Patriarch Daniel: The Ascension of the Lord into Heaven is man’s ascension into the glory of the Most Holy Trinity

Patronal Feast of Lady Balasa Church in Bucharest. Patriarch Daniel delivers homily

His Beatitude Daniel, Patriarch of the Romanian Orthodox Church, celebrated Thursday the Divine Liturgy at Lady Balasa Church in Bucharest on its patronal feast.

Patriarch Daniel offered his reflections on the Feast of the Ascension of the Lord stressing its importance in the life of the believers and referred to the Heroes’ Commemoration Day.

The Ascension of the Lord into Heaven is also man’s ascension into the glory of the Most Holy Trinity, he said. The Lord came down from Heaven, and was incarnate of the Holy Spirit and the Virgin Mary, and became man. He carried out his salvific activity on earth; He passed through death, through resurrection and ascended into glory.

Reflecting on the ten appearances of the Saviour after His resurrection from the dead, the Patriarch said that they are a proof that He does not live any longer an earthly life.

Christ the Lord appears and disappears in order to teach His disciples that He lives a different life: a deathless life, undetermined by limited nature, mater or space. His appearances after the Resurrection teach us that during our earthly life we ought to seek the heavenly, everlasting life, the Patriarch added.

His Beatitude explained that the Saviour sent His Holy Spirit into the world as a continuation of His earthly ministry.

Christ is ascended into heaven, but he promises that the Holy Spirit would be another Comforter for His disciples.
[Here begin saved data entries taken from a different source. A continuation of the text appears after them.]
First-principles data

When the initial uptake of (cyclopentadienyl)tris(dimethylamido)hafnium after the inhibitor aniline (100 Pa; a full layer wherever it stays) on bare W(110) surface relative to amorphous SiO2 with 4.1 OH nm⁻² (under 10 Pa of precursor) is calculated with transition-state theory on optB88-vdW//r2SCAN+rVV10 (no better than guessing on published processes) (remark: r2SCAN+rVV10 missed its lab check on sticking probabilities; first steps on ideal surfaces, not a film's selectivity; one patch of a glass that a learned potential made; the slab has a lower form; this approach missed its lab check on selectivity; uptake on W(110) is rough), the log10[uptake rate on W(110) / uptake rate on SiO2] at 150 °C is -4.7, the log10[uptake rate on W(110) / uptake rate on SiO2] at 250 °C is -5.9 and the log10[uptake rate on W(110) / uptake rate on SiO2] at 350 °C is -6.7.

DFT results

[r2SCAN+rVV10] cesium calcium chloride Cs2CaCl4 [I4/mmm]: formation energy relative to the convex hull = 7 meV per atom, cohesion energy = 3.87 eV/atom, density ρ = 3.05 g/cm^3
[DFT (r2SCAN)] MgTiAu4 [Cmmm]: modulus of rigidity (G) = 46.9 GPa, modulus of elasticity = 127 GPa, Poisson's ratio = 0.35, density ρ = 14 g/cm^3, bulk modulus = 140 GPa, A_U = 2.7
[DFT (r2SCAN)] LaRhCuGa2 [P4/nmm]: mean net atomic charge of La from Bader analysis = 1.56 e, mean net atomic charge of Rh from Bader analysis = -0.84 e, mean net atomic charge of Cu from Bader analysis = -0.63 e, mean net atomic charge of Ga from Bader analysis = -0.05 e
[r2SCAN+rVV10] Y6IrTe2 [P-62m]: total spin magnetic moment with spin-orbit coupling = 0.50 μB per formula unit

Simulation summary

| compound | space group | case | theory | remark | result |
|---|---|---|---|---|---|
| SrRh2Al2 | P4/nmm | - | PET-OMat-S (machine-learned potential) | without LO-TO splitting | highest-frequency Γ mode without LO–TO splitting 327 cm-1 |
| GeTi3 | Pm-3n | neutral Ti-on-Ge antisite defect, 32-atom cell | OFR2 | - | density of states N(E) averaged over approximately E_F ± 0.4 eV 1.325 states/eV per atom |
First-principles data

Calculations on vacancy-assisted nickel migration in TaSi2 (P6_222) (on Si's site, paired with a vacancy of Si) with PBEsol on r2SCAN geometries (remark: the same calculation in r2SCAN missed its lab check) yield an activation energy of diffusion at a fixed vacancy concentration of 1.23 eV. With r²SCAN, we obtain for vacancy-assisted tantalum migration in NiAl (Pm-3m) (on Ni's site, paired with a vacancy of Ni) (remark: this method missed its lab check; an upper bound) an activation energy of diffusion at a fixed vacancy concentration of 2.65 eV. Calculations on vacancy-assisted silicon migration in HfN (Fm-3m) (on Hf's site, paired with a vacancy of Hf) with optB86b-vdW on r2SCAN geometries (remark: the same calculation in r2SCAN missed its lab check) yield an activation energy of diffusion at a fixed vacancy concentration of 3.92 eV. With PBEsol on r2SCAN geometries, we obtain for vacancy-assisted ruthenium migration in TiN (Fm-3m) (on Ti's site, paired with a vacancy of Ti) (remark: the same calculation in r2SCAN missed its lab check) an activation energy of diffusion at a fixed vacancy concentration of 3.42 eV. With PBEsol on r2SCAN geometries, we obtain for vacancy-assisted platinum migration in WSi2 (I4/mmm) (on Si's site, paired with a vacancy of Si) (remark: the same calculation in r2SCAN missed its lab check; may not be converged with the cell's size) an activation energy of diffusion at a fixed vacancy concentration of 0.66 eV. With optB86b-vdW on r2SCAN geometries, we obtain for vacancy-assisted magnesium migration in TiAl3 (I4/mmm) (on Al's site, paired with a vacancy of Al) (remark: the same calculation in r2SCAN missed its lab check; an upper bound) an activation energy of diffusion at a fixed vacancy concentration of 0.72 eV. Calculations on vacancy-assisted molybdenum migration in RuTi (Pm-3m) (on Ru's site, paired with a vacancy of Ru) with PBEsol on r2SCAN geometries (remark: the same calculation in r2SCAN missed its lab check; an upper bound) yield an activation energy of diffusion at a fixed vacancy concentration of 4.27 eV. Calculations on vacancy-assisted silver migration in TaC (Fm-3m) (on C's site, paired with a vacancy of C) with r²SCAN (remark: this method missed its lab check) yield an activation energy of diffusion at a fixed vacancy concentration of 3.19 eV. With optB86b-vdW on r2SCAN geometries, we obtain for vacancy-assisted copper migration in ZrN (Fm-3m) (on N's site, paired with a vacancy of N) (remark: the same calculation in r2SCAN missed its lab check) an activation energy of diffusion at a fixed vacancy concentration of 3.00 eV. Calculations on vacancy-assisted ruthenium migration in WC (P-6m2) (on W's site, paired with a vacancy of W) with optB86b-vdW on r2SCAN geometries (remark: the same calculation in r2SCAN missed its lab check) yield an activation energy of diffusion at a fixed vacancy concentration of 3.79 eV. With PBEsol on r2SCAN geometries, we obtain for Si migration by the vacancy mechanism in TaN (P-6m2) (on Ta's site, paired with a vacancy of Ta) (remark: the same calculation in r2SCAN missed its lab check; a structure wasn't relaxed in its final electronic state) an activation energy of diffusion at a fixed vacancy concentration of 2.76 eV.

The Saviour Jesus Christ wants to be closer to us, not by standing in front of us, but through the real, mystical presence of the Holy Spirit in us. He wants to be present in our souls, minds and hearts. He wants to become the Life of our life, the patriarch reflected May 25.
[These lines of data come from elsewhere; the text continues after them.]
{"formula": "SrZn3", "sg": "Pmmn", "case": "(100) surface, 8.6 Å film", "xc": "r2SCAN meta-GGA", "computed band gap [eV]": 0.00}
{"formula": "GaNaTe2", "sg": "I-42d, #122", "xc": "DFT-LDA", "computed band gap [eV]": 1.30}
{"formula": "Br5ClCs2Ti(100) slab", "sg": "I4mm, #107", "case": "11.2 Å thin film", "xc": "HSE06 hybrid DFT", "computed band gap [eV]": 2.68}
{"formula": "AlGaHf(100) slab", "sg": "P4/nmm, #129", "case": "5.8 Å thin film", "xc": "HSE06 hybrid DFT", "computed band gap [eV]": 0.00}
{"formula": "CrAs2", "sg": "C2/m", "xc": "vdW-DF2", "computed band gap [eV]": 0.00}
{"formula": "As3Ga5NP(010) slab", "sg": "Cm, #8", "case": "7.6 Å thin film", "xc": "HSE06 hybrid DFT", "computed band gap [eV]": 2.06}
{"formula": "tin monoarsenide (SnAs)", "case": "(100) thin film, approximately 8 Å thick, with In on the outermost Sn sites", "xc": "HSE06 hybrid DFT", "computed band gap [eV]": 0.00}
{"formula": "GaInLa2(110) slab", "sg": "P4/mmm, #123", "case": "10.7 Å thin film", "xc": "DFT-LDA", "computed band gap [eV]": 0.00}
{"formula": "BaCa3Ge2(010) slab", "sg": "Pmc2_1, #26", "case": "9.0 Å thin film", "xc": "HSE06 hybrid DFT", "computed band gap [eV]": 0.46}
{"formula": "U4ReOsAl6", "sg": "P-3m1", "case": "(10-10) surface, 9.0 Å film", "xc": "rVV10", "computed band gap [eV]": 0.00}
{"formula": "CGeSi2(100) slab", "sg": "Fmm2, #42", "case": "3.5 Å thin film", "xc": "TM", "computed band gap [eV]": 0.22}
{"formula": "SrSnF6", "sg": "Fm-3m", "case": "(001) surface, 8.7 Å film", "xc": "r2SCAN+D3(BJ)", "computed band gap [eV]": 6.36}
{"formula": "Co2MgNb(110) slab", "sg": "Fm-3m, #225", "case": "10.6 Å thin film", "xc": "DFT-LDA", "computed band gap [eV]": 0.00}
{"formula": "Al10Co2NiTi", "sg": "I4/mmm, #139", "xc": "HSE06 hybrid DFT", "computed band gap [eV]": 0.00}
{"formula": "AlPb2Ti5(101) slab", "sg": "I4/mcm, #140", "case": "6.9 Å thin film", "xc": "r2SCAN meta-GGA", "computed band gap [eV]": 0.00}
{"formula": "yttrium orthotantalate (YTaO4)", "sg": "I4_1md, #109", "case": "(110) facet, 9.8 Å thin film", "xc": "HSE06 hybrid DFT", "computed band gap [eV]": 5.42, "experiment": "bulk YTaO4 (phase not stated): optical gap = 5.0 eV (luminescence excitation spectrum)"}
{"formula": "Al4SeTe3Zr4", "sg": "I4mm, #107", "xc": "DFT (PBEsol)", "computed band gap [eV]": 0.00}
{"formula": "Au3Pd4Ta2", "sg": "C2/m, #12", "xc": "HSEsol", "computed band gap [eV]": 0.00}
{"formula": "SSeTeY2", "sg": "Cm, #8", "xc": "DFT-LDA", "computed band gap [eV]": 1.43}
{"formula": "AgZnAsO4", "sg": "I-4", "case": "(100) surface, 7.5 Å film", "xc": "HSE06 hybrid DFT", "computed band gap [eV]": 2.79}
{"formula": "Al3AsSb2", "sg": "I-4m2", "xc": "HSE06 hybrid DFT", "computed band gap [eV]": 1.60}
{"formula": "CuTe2Ti6(10-10) slab", "sg": "P-62m, #189", "case": "12.2 Å thin film", "xc": "HISS", "computed band gap [eV]": 0.00}
{"formula": "OPb2V6", "sg": "P-3m1, #164", "xc": "PBEsol+DMFT", "computed band gap [eV]": 0.00}
{"formula": "O3SnTa(100) slab", "sg": "C2, #5", "case": "10.3 Å thin film", "xc": "r2SCAN meta-GGA", "computed band gap [eV]": 1.08}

His Beatitude went on to recall the reason of choosing the religious feast of the Ascension of the Lord as Remembrance Day of all Romanian Heroes from all times and places, who sacrificed themselves on battlefields, in camps and in prisons for the defense of our homeland and the ancestral Orthodox faith.
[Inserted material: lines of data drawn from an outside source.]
Calculated properties

compound & space group & system & theory & remark & result \\
\hline
calcium cadmium vanadium oxide (CaCdVO$_{4}$) & Cm, #8 & - & DFT-r2SCAN & - & largest atomic spin magnetic moment 0.858 μB \\
indium manganese vanadium chloride (InMnVCl$_{6}$) & P312, #149 & - & DFT-PBEsol & - & volume per atom 25.6 Å³/atom \\
RbLiTeI6 & P312 & - & PBEsol+D3 & doubtful: it relaxed to a cell whose proportions differ from the given one's by over 8% & Debye temperature from elastic constants 80.13 K \\
vanadium cobalt sulfide (VCo$_{3}$S$_{4}$) & P$\bar{4}$3m, #215 & fixed VCo$_{3}$Se$_{4}$ cell & PET-OMat-S (machine-learned potential) & - & lowest Γ-point phonon frequency excluding acoustic modes (imaginary reported as negative) 98.66 cm⁻¹ \\
ZrS$_{2}$ (zirconium disulphide) & R$\bar{3}$m, #166 & +2% (0001) biaxial strain & r2SCAN+D3(BJ) & - & theoretical direct gap E$_{g}$,dir 1.681 eV \\
Bi1 F5 O1 Rb2 & I4mm, #107 & - & DFT-HSE06 & without LO-TO splitting & ω$_{max}$(Γ) 700 cm⁻¹ \\
TiNbGaAl intermetallic & Pmmm, #47 & - & DFT-HSE06 & - & E$_{form}$ -0.46 eV atom⁻¹ \\
Hf2 S1 Se1 & Imma, #74 & - & PET-OMat-S (machine-learned potential) & - & G$_{H}$ 45.79 GPa; E$_{Hill}$ 109.4 GPa; ν (Hill average) 0.194; longitudinal wave velocity of the polycrystalline aggregate 3.439 km s⁻¹; transverse acoustic velocity v$_{T}$ in polycrystalline form 2.119 km s⁻¹; Debye temperature from elastic constants 260.6 K \\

The Patriarch explained that the first Romanian Patriarch Miron recommended in 1920 to the Parliament of Romania and to King Ferdinand I that this feast day become an occasion to commemorate national heroes. The commemoration day was held until 1948, when the communist regime interrupted it and moved it on May 9.

After the 1990 revolution, the remembrance of heroes on the fortieth day after Easter was resumed, being established as national church feast by the Holy Synod of the Romanian Orthodox Church in 1991 and 2001, and then the Romanian Parliament declared it a national holiday of the Romanian people.

To remember our heroes in the Church means to honour their sacrificial love, the patriarch noted.

Romanian heroes are honoured because they manifested a sacrificial love. They have demonstrated that their love for the country and the people was greater than the fear of death, he said.

The remembrance of heroes is a genuine cultural act of the soul. The memorial ritual in general and especially the remembrance of national heroes has given a culture and consciousness of our continuity and communion over time, the Patriarch said in the conclusion of his homily.

At the end of the Divine Liturgy, Patriarch Daniel officiated a memorial service for the Romanian national heroes.